Slowing growth is the story.  Hold-aided Genting increasing its market share lead.

The Singapore gaming market generated US$4.9BN (S$6.5BN) in gross gaming revenues over the 4 trailing quarters.  Over the same period, Macau casinos took home US$25.7BN and Las Vegas casinos reported US$5.8BN in gaming revenues.  On an EBITDA basis, S’pore market cashed in S$3.0BN (US$2.3BN).  Relative to 4Q, S’pore 1Q revenues jumped almost 10% to a new quarterly record of S$1.9BN, the highest QoQ growth rate among the three markets.  However, Rolling Chip (RC) hold was high (3.3% vs a TTM rate of 3%) during the quarter which contributed virtually all of the QoQ growth. 

In terms of market share, Genting came out on top again in Q1.  As the charts below show, Genting increased its lead over LVS in EBITDA and revenue share since Q4 due mainly to high hold.  However, LVS regained 10 percentage points in VIP RC share after Genting reported an 18.5% sequential  drop in VIP RC.  The company blames high hold for some of the sequential drop explaining that players wager less when they are losing. 
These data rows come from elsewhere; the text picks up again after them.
We ran PBE on Nb (space group Im-3m) and found that its lattice constant a is 3.308 Å, its density is 8.525 g/cm³ and its mean distance to the nearest neighbour is 2.865 Å. Experiment gives it a = 3.3 Å (body-centred cubic, 300 K, X-ray diffraction) and a density of 8.57 g/cm³ (cubic, 298 K).

We ran CHGNet 0.3.0+D3(BJ) (machine-learned potential) on tetragonal LaOCl (space group P4/nmm, No. 129) (+1.5% (001) biaxial strain) and found that its volume is 19.4 Å³/atom. Experimentally, unstrained LaOCl (P4/nmm) has a volume of 19.47 Å³/atom (293 K, diffraction).

When Na2CoSnO4 (space group C2/m, No. 12) is calculated with PBE (remark: doubtful), the hole mass (harmonic mean over directions) is 5.601 m_e.

We ran PBE+D3(BJ) on rhombohedral Sb2Se3 (space group R-3m) and found that its volume is 26.2 Å³/atom. As measured, Sb2Se3 (Pnma) has a volume of 27.09 Å³/atom (diffraction).

We ran PBE on ZrTaSi2 (space group Cmmm, No. 65) and found that its formation energy is -0.38 eV/atom.

When TiTaMoAl (space group F-43m, No. 216) is calculated with PBE (remark: without LO-TO splitting), the highest zone-center phonon frequency is 318 cm-1.

When ScInGaAlS6 (space group R3) (-1.5% biaxial strain in the (11-20) plane) is calculated with PBE0, the computed smallest direct gap is 3.453 eV.

We ran PBE+D3(BJ) on PbZnSiS4 (space group R3m, No. 160) (-0.5% (0001) biaxial strain) and found that its strain normal to the (0001) plane is 0.205 %.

So where do we go from here?  Expectations have been so high for the S’pore market in 2011 that modest growth (5-10%) for the rest of the year may not be enough to satisfy the Bulls.  The 5% sequential drop in market VIP RC in Q1 is concerning (comparatively, Macau has not seen a QoQ drop in VIP RC since Q4 2008), and the junket licensing catalyst may not happen any time soon.  Mass has been relatively flat since the sequential jump in 3Q 2010.  Slots have exhibited decent sequential growth but that growth rate has slowed substantially.  Of course, Golden Week may reverse these trends temporarily, but we would not be surprised to see some disappointed bulls expecting Macau type growth.